Most sound sources are better than most human hearing anyway

Definitions: (The higher, the better for all)

  • Bit rate is finished file size in kilobits per second and relates to audio quality.
  • Sample rate in kHz – the number of times per second the sound is sampled. 44.1kHz covers 5Hz -22.05kHz.
  • Bit depth – 8-bit (256 levels or 48dB), 16-bit (65,536 levels or 96dB), 24-bit (16,777,216 levels or 144dB), 32-bit or more is simply the granularity of data stored and relates to the dynamic range (dB). We perceive those lower bit depths as more noise. It is usually a simply hiss, but at low signal, levels can produce nasty effects. Those are usually dealt with by adding some dither noise.

Codec rates

MP3 uses a bit rate from 8-320kbps (typically 128kbps or ‘radio quality’) at a sample rate from 8-44.1kHz (generally 22kHz). It allows you to compress large music files to smaller sizes which are lossy (a smaller % sample of the original sound). For example, a typical MP3 produces a file size of 128 kilobits every second (they’re actually larger, thanks to metadata including album covers.)

AAC has a variable bit rate of 8-256kbps (typically 230kbps per channel) and a sample rate of 8-96kHz (almost always 44.1kHz). Widely used by Apple and can be less lossy. But it is only Bluetooth codec that makes uses of psychoacoustic modelling* to transmit data, so it’s a very processing-heavy codec.

CD sound requires 16-bit/44.1kHz (44,100 samples a second) sampling and 1,411kbps data rate. Some audiophiles comment that CD sampling only covers 80% of the original sound information.

DVD and Blu-ray audio are typically 24-bit/96 or 192kHz and cover almost all the original sound information.

By comparison, telephone quality is from 200Hz-3.2khz and uses 8 or 12-bit and a 64-96kbps data rate so you can see voice frequency range is quite limited.

Depending on your content type, the sound quality and frequency response vary. All tests should be at CD quality to be fair to the device.

You can read more and listen to different bit rate clips here.

* Psychoacoustic modelling determines which sound won’t be heard. For example, some sounds within a few milliseconds of louder sounds – even if they come first – won’t be heard. Models are used to determine those; then the encoder abandons them. Conceptually it’s the same for all lossy compression systems: MP3, AAC, WAV and so on. Just some do it better than others.

Then there is the device interface type

Most devices have 3.5mm (cable) audio, RCA, optical Toslink, HDMI, USB, Thunderbolt 3, Bluetooth or Wi-Fi interfaces.

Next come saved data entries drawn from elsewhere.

compound	symmetry	system	theory	remark	result
amorphous Se₆₃S₂₁Ge₉Sb₇	-	-	ML-r2SCAN meta-GGA	a learned potential made the glass	static relative permittivity ε_r 8.9
amorphous Al79Ca21 oxide	-	-	ML-r²SCAN+rVV10	a learned potential made the glass	energy of formation from the elements -3.27 eV atom⁻¹
Rb₂FeSnSe₄	No. 121	(001) slab, from the bulk band edges	ML-r2SCAN meta-GGA	-	ionization potential (IP) 3.45 eV
MgY₂Te₄	No. 62	point defect Hᵢ	an ML model of the study of a defect (r²SCAN+rVV10, against HSE06's band edges)	further charges may be stable	formation energy of the defect with the Fermi level at mid-gap, under growth conditions that favour it 1.64 eV
amorphous S₃₉As₂₈Te₂₀Ge₇Ga₆	-	-	ML-r²SCAN+D3	a learned potential made the glass	form. energy -0.12 eV atom⁻¹
Pb (111) bonded to olivine-structured BeAl₂O₄ (100)	-	-	ML-r²SCAN+rVV10	this method failed a lab check	ideal work of separation 0.90 J/m²
BiAgOTe	No. 129	vacancy-mediated Ag self-diffusion, ion charge: 1, path: the easiest	ML-r²SCAN on a learned potential's paths	-	migration barrier E_m 0.20 eV
C6H17Cl3GeO2P2	P-1	interstitial O	ML-r²SCAN with HSE06 band edges	further charges may be stable	ε(0/-) − E_v 2.93 eV
Au (111) contact on AlP (110)	-	-	ML-r²SCAN+rVV10 with HSE06 band edges	this method failed a lab check	electron barrier height 0.91 eV
Ti₇In₂B₁₀Bi	No. 156	-	ML-r2SCAN meta-GGA	-	formation enthalpy -0.86 eV atom⁻¹
potassium tetrafluoroiodate(III)	No. 140	(100) slab	ML-r²SCAN+rVV10	-	ionization potential (IP) 6.99 eV
Li₄Ga₃	No. 139	-	ML-r2SCAN meta-GGA	-	formation enthalpy -0.31 eV atom⁻¹
RaCo2(PO4)2	P-1	-	ML-r²SCAN+U	-	conduction-band effective mass 24.1 m₀
Mg₂NiMnO₄	No. 123	interstitial Mg diffusion, ion charge: 3, path: the easiest	ML-HSE06 on a learned potential's paths	-	migration barrier E_m 0.72 eV
CaPdHg₅	No. 123	-	ML-r2SCAN meta-GGA	-	formation enthalpy -0.31 eV atom⁻¹
PtS₂ monolayer supported on Ta₂Se	-	-	ML-r²SCAN+rVV10 with HSE06 band edges	this method failed a lab check	electron barrier height 0.45 eV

3.5mm (or analogue) audio inputs may make their way in pure analogue format to the speakers, but there’s no guarantee of that. Many devices simply convert analogue to digital for processing, before converting back to analogue for output. In theory, pure analogue should be the best test of the speaker’s capability, but in practice, digital-to-analogue and analogue-to-digital conversion are so good that it’s largely indistinguishable from pure analogue, if competently performed.

A DAC takes the smooth analogy signal, samples it and plays back what it thinks the sound is. The higher the sample rate the more accurate the conversion.

But most music is digital and needs a chip to convert from digital to analogue (called a DAC or digital audio converter). These can vary enormously in quality and low and high filter capabilities.

Let’s remember that MP3 is 128-320kbps, and CD quality is 1,411kbps (1.411Mbps) (Source).

The difference is that MP3 – and other lossy compression systems – toss out the content that the psychoacoustic models judge to be inaudible. The higher the bitrate for a given codec, typically the better quality.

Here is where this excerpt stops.